Everything was fascinating and new when I was a little kid, and old-lady necks were no exception. They had variety. They wobbled. You couldn’t not look. I tried to duplicate that movement on my own self by vigorously wagging my head from side to side, and nothing happened. That kind of activity would win you a trip to the neurologist these days, but my parents just had a glance and went back behind the newspaper, happy that I was occupied quietly. We kids were assured that old ladies had been young once, but that wasn’t plausible. Old Lady Neck was just one of those puzzlements. It wasn’t natural; it was like an installation.
Now I know it’s the dead giveaway for age. It’s the first thing to go. The rest of the face has all those bones in it that can keep a secret for a while but there’s nothing much instilling discipline in the neck.
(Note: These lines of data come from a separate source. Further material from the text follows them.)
DFT results

Formula	Symmetry	System	Theory	Remark	Result
DyIrSi3	I4mm	-	PBEsol+SOC	-	magnetization M 0.90 μ_B/atom
V3Cu2	I4/mmm	-	AM05	-	mean atomic volume 12.3 Å3/atom
Ta2NbRu	P4/mmm	-	LDA	-	N(E) within ~0.4 eV of EF 0.577 states/eV per atom
ZrVSn	P4/nmm	-	PBEsol	-	unit cell dimension a 3.856 Å; c-axis length 7.672 Å; crystal density 7.596 g/cm^3; nearest-neighbor distance averaged over all atoms 2.766 Å; mean nearest-neighbour (NN) distance of tin for a coordination number of 9 2.810 Å
Ag8B3C	Pm-3m	-	PBEsol	-	E_f 0.92 eV atom⁻¹
CrAu2Pd	P4/mmm	-	vdW-DF-cx	-	mean atomic volume 15.7 Å3/atom
ZrPdNiAl	F-43m	-	r2SCAN+rVV10	-	calculated energy gap 0.00 eV
magnesium selenide	P42/mnm	(100) biaxial strain, ε∥ = +1.6%, ε⊥ = 0	PBEsol	-	strain-induced change in total energy 4.129 meV per atom; ⟨σ∥⟩ (tension positive) 1.528 GPa
AlSnCu	Ima2	-	PBEsol	-	bulk modulus 91 GPa
ZrTi2Pd3Si3	P3m1	-	HSE06	-	wavenumber of the lowest-lying optical phonon at the Brillouin zone centre (negative if imaginary) 85.51 1/cm
CaLaRhCu	Amm2	-	r²SCAN	without LO-TO splitting	maximum zone-center phonon frequency (no LO-TO splitting) 183 1/cm
GdOs2Si2	I4/mmm	-	HSE06	-	magnetization M 0.00 μ_B/atom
Simulation summary

formula	case	theory	remark	isotropic hyperfine parameter a for ⁴⁷Ti [MHz]
rutile (titania)	oxygen vacancy next to substitutional aluminum on the titanium site, charge 0, spin 1/2, about C1 symmetry, nucleus: Ti with 6 O at 1.99 to 2.08 Å, with the most spin	HSE	hardly checked against measurements for such a metal; much of the isotropic part may be the PAW potential's error; the orbital term is left out, and may be large	30.9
First-principles data

Formula, Symmetry, System, Theory, Remark, Energy of formation [eV]
KBaCoH6, F-43m, "neutral K vacancy, 36-atom cell, from the pure elements", HSE06 hybrid DFT, doubtful: it includes the strain energy of another functional's geometry, 3.43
Task: estimate the r²SCAN+U result for V7O13 [P1].
Answer: nearest neighbours (V–O) 1.70 Å

Task: estimate the r²SCAN+rVV10 result for monoclinic C$_{13}$H$_{20}$Cl$_{2}$N$_{2}$Ru [Cc].
Answer: nearest neighbours (N–H) 1.02 Å, nearest neighbours (H–C) 1.08 Å, nearest neighbours (N–C) 1.33 Å, nearest neighbours (C–C) 1.36 Å, nearest neighbours (N–Ru) 2.17 Å and nearest neighbours (H–Cl) 2.36 Å

Q: What does r²SCAN+rVV10 give for orthorhombic CsLa$_{2}$LiS$_{4}$ [Cmcm]?
A: The nearest neighbours (Li–S) is 2.42 Å, the nearest neighbours (La–S) is 2.85 Å and the nearest neighbours (Cs–S) is 3.50 Å.

Task: estimate the DFT (r2SCAN) result for tetragonal HfMn$_{2}$Ti [P4/mmm].
Answer: nearest neighbours (Ti–Mn) 2.67 Å and nearest neighbours (Hf–Mn) 2.87 Å

Task: estimate the DFT (r2SCAN) result for rhombohedral BaCoLa$_{2}$ [R$\bar{3}$m].
Answer: nearest neighbours (La–Co) 2.78 Å and nearest neighbours (Ba–Ba) 4.14 Å

Task: estimate the DFT (r2SCAN) result for CaNi5 [P6/mmm].
Answer: nearest neighbours (Ni–Ni) 2.40 Å and nearest neighbours (Ca–Ni) 2.82 Å

Q: What does DFT (r2SCAN) give for triclinic F$_{8}$MoNa$_{2}$ [P1]?
A: The nearest neighbours (Mo–F) is 1.88 Å and the nearest neighbours (Na–F) is 2.21 Å.

Q: What does r²SCAN+rVV10 give for Na3Sm2TbTe6 [C2/m]?
A: The nearest neighbours (Tb–Te) is 3.10 Å, the nearest neighbours (Sm–Te) is 3.13 Å and the nearest neighbours (Na–Te) is 3.21 Å.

You’ve got that little string of knobby bones hooking up to the skull, but that’s way in the back. The back of your neck usually looks just fine. So when the collagen takes a hike, your neck skin has all the integrity of a campaign promise. There might be a way of hitching it all back up again, but it would involve voluntarily presenting your neck to someone with a knife. I guess there are people who will sign up for that, but there’s no real point as long as beer is still so affordable.
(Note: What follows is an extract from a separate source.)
Simulation summary

the (010) monoclinic La2MgO6Pt surface [P2_1/c, monoclinic] (thickness t = 5.6 Å) was studied in HSE06, where its avg. NN distance rNN equals 2.033 Å, its extent of the slab's atomic coordinates along the surface normal equals 4.840 Å and its minimum interatomic distance equals 1.925 Å. the (110) tetragonal CrZn3Zr4 surface [P4/mmm, tetragonal] (thickness t = 9.3 Å) was studied in PBEsol, where its avg. NN distance rNN equals 2.749 Å, its extent of the slab's atomic coordinates along the surface normal equals 7.107 Å and its minimum interatomic distance equals 2.647 Å. Within HSE06, the (010) monoclinic Br5K2Li3 surface [C2/m, monoclinic] (thickness t = 4.2 Å) is found to have an avg. NN distance rNN of 2.601 Å, an extent of the slab's atomic coordinates along the surface normal of 3.917 Å and a minimum interatomic distance of 2.431 Å. Within HSE06, the (10-10) trigonal Cd2MgS3 surface [P-3m1, trigonal] (thickness t = 6.5 Å) is found to have an avg. NN distance rNN of 2.435 Å, an extent of the slab's atomic coordinates along the surface normal of 5.218 Å and a minimum interatomic distance of 2.431 Å. Within r²SCAN, the (110) tetragonal Ir2MgSc3 surface [P4/mmm, tetragonal] (thickness t = 8.8 Å) is found to have an avg. NN distance rNN of 2.727 Å, an extent of the slab's atomic coordinates along the surface normal of 7.061 Å and a minimum interatomic distance of 2.612 Å. A (100)-oriented film of InSeTl (about 11 Å thick, orientation given in the ordered crystal's axes, with cesium in place of the outermost thallium) was studied in PBEsol, where its avg. NN distance rNN equals 2.945 Å, its thickness excluding van der Waals radii equals 9.664 Å and its nearest-neighbour separation between a substitutional atom and the host film equals 3.371 Å. The (001) surface of InGaAl2O6 [C2/c] (10.4 Å film) was studied in HSE06, where its avg. NN distance rNN equals 1.831 Å, its extent of the slab's atomic coordinates along the surface normal equals 9.398 Å and its minimum interatomic distance equals 1.729 Å. The (100) surface of Na2MgSnSe4 [I-4] (10.3 Å film) was studied in PBEsol, where its avg. NN distance rNN equals 2.627 Å, its extent of the slab's atomic coordinates along the surface normal equals 9.973 Å and its minimum interatomic distance equals 2.468 Å. the (10-10) rhombohedral Cu2Ga4NiSr surface [R-3m, rhombohedral] (thickness t = 4.7 Å) was studied in r²SCAN, where its avg. NN distance rNN equals 2.491 Å, its extent of the slab's atomic coordinates along the surface normal equals 4.584 Å and its minimum interatomic distance equals 2.290 Å. the (110) tetragonal NbPd3Zn2 surface [P4/mmm, tetragonal] (thickness t = 4.0 Å) was studied in r²SCAN, where its avg. NN distance rNN equals 2.632 Å, its extent of the slab's atomic coordinates along the surface normal equals 2.150 Å and its minimum interatomic distance equals 2.625 Å. Within PBEsol, the (001) surface of YbVO3 [Pnma] (10.3 Å film) is found to have an avg. NN distance rNN of 1.950 Å, an extent of the slab's atomic coordinates along the surface normal of 9.564 Å and a minimum interatomic distance of 1.749 Å. Within HSE06, the (010) surface of Mg2ZnTe3 [Cc] (13.4 Å film) is found to have an avg. NN distance rNN of 2.679 Å, an extent of the slab's atomic coordinates along the surface normal of 11.72 Å and a minimum interatomic distance of 2.593 Å. the (10-10) hexagonal Sb2Sc6W surface [P-62m, hexagonal] (thickness t = 6.5 Å) was studied in r²SCAN, where its avg. NN distance rNN equals 2.851 Å, its extent of the slab's atomic coordinates along the surface normal equals 4.646 Å and its minimum interatomic distance equals 2.724 Å. the (110) cubic Au2GaZr surface [Fm-3m, cubic] (thickness t = 4.6 Å) was studied in r²SCAN, where its avg. NN distance rNN equals 2.796 Å, its extent of the slab's atomic coordinates along the surface normal equals 2.818 Å and its minimum interatomic distance equals 2.737 Å. Within PBEsol, a (110)-oriented film of AlPdZr2 (~11 Å thick, outermost Al replaced by Si) is found to have an avg. NN distance rNN of 2.825 Å, a thickness excluding van der Waals radii of 8.527 Å and a nearest-neighbour separation between a substitutional atom and the host film of 2.791 Å. Within r²SCAN, the (001) tetragonal Re4Si2Y surface [P4_2/mnm, tetragonal] (thickness t = 8.2 Å) is found to have an avg. NN distance rNN of 2.501 Å, an extent of the slab's atomic coordinates along the surface normal of 6.321 Å and a minimum interatomic distance of 2.367 Å. A (0001) film of Sc6Sn2O (about 10 Å thick (on the ordered crystal's own axes), with Y for the outermost Sc) was studied in PBEsol, where its avg. NN distance rNN equals 2.440 Å, its thickness excluding van der Waals radii equals 8.142 Å and its nearest-neighbour separation between a substitutional atom and the host film equals 2.370 Å. The (001) surface of CoNiSi [Pnma] (3.5 Å film) was studied in PBEsol, where its avg. NN distance rNN equals 2.277 Å, its extent of the slab's atomic coordinates along the surface normal equals 2.475 Å and its minimum interatomic distance equals 2.213 Å. The (11-20) surface of Ca5ZnPb3 [P63/mcm] (9.4 Å film) was studied in r²SCAN, where its avg. NN distance rNN equals 3.101 Å, its extent of the slab's atomic coordinates along the surface normal equals 8.988 Å and its minimum interatomic distance equals 2.501 Å. The (0001) surface of Fe2Al [P-3m1] (7.6 Å film) was studied in PBEsol, where its avg. NN distance rNN equals 2.346 Å, its extent of the slab's atomic coordinates along the surface normal equals 6.190 Å and its minimum interatomic distance equals 2.248 Å. A (001)-oriented film of TaV5W6 (approximately 13 Å thick, {110} in cubic notation, with titanium replacing the outermost vanadium) was studied in PBEsol, where its avg. NN distance rNN equals 2.643 Å, its thickness excluding van der Waals radii equals 11.00 Å and its nearest-neighbour separation between a substitutional atom and the host film equals 2.646 Å. The (100) surface of MgTl2SiTe4 [I-42m] (12.5 Å film) was studied in HSE06, where its avg. NN distance rNN equals 2.798 Å, its extent of the slab's atomic coordinates along the surface normal equals 11.37 Å and its minimum interatomic distance equals 2.507 Å. Within HSE06, the (010) surface of Cr2Ag2SbS6 [C2/m] (16.1 Å film) is found to have an avg. NN distance rNN of 2.366 Å, an extent of the slab's atomic coordinates along the surface normal of 14.78 Å and a minimum interatomic distance of 2.246 Å. Within PBEsol, a (001)-oriented film of Ca3GaIn (film thickness ca. 8 Å, Miller indices {110} in the underlying tetragonal lattice, Ba substitution at the outermost Ca positions) is found to have an avg. NN distance rNN of 3.174 Å, a thickness excluding van der Waals radii of 6.427 Å and a nearest-neighbour separation between a substitutional atom and the host film of 3.232 Å.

I’ve complained about my neck before, of course. I’ve been watching this particular story unwind for twenty years and it has had its startling plot twists, but I can only feel bad about things for so long. That initial pudding phase seems downright quaint now. And I can admit that the pleating development supplied needed tension. There was that adorable subplot wherein the main character vowed never to point her chin downward when someone else was around, but that never got traction. Now we’re entering a new chapter. My neck has developed factions.
Factions. It’s not all of a piece anymore. There are tuck areas and crease areas and a separate location where a sinkhole is beginning to emerge, and now I see an interesting pair of knobs at the base of the chin that sort of look like suitcase handles when I do a Grumpy Cat face, so that my entire frown appears to be holding up a duffle. Or, in a different light, it looks like stage rigging. The chin line is thus responsible for operating the set of curtains that billow and swing below. I don’t know exactly what’s coming next, but God, I hope it’s going to be a puppet show.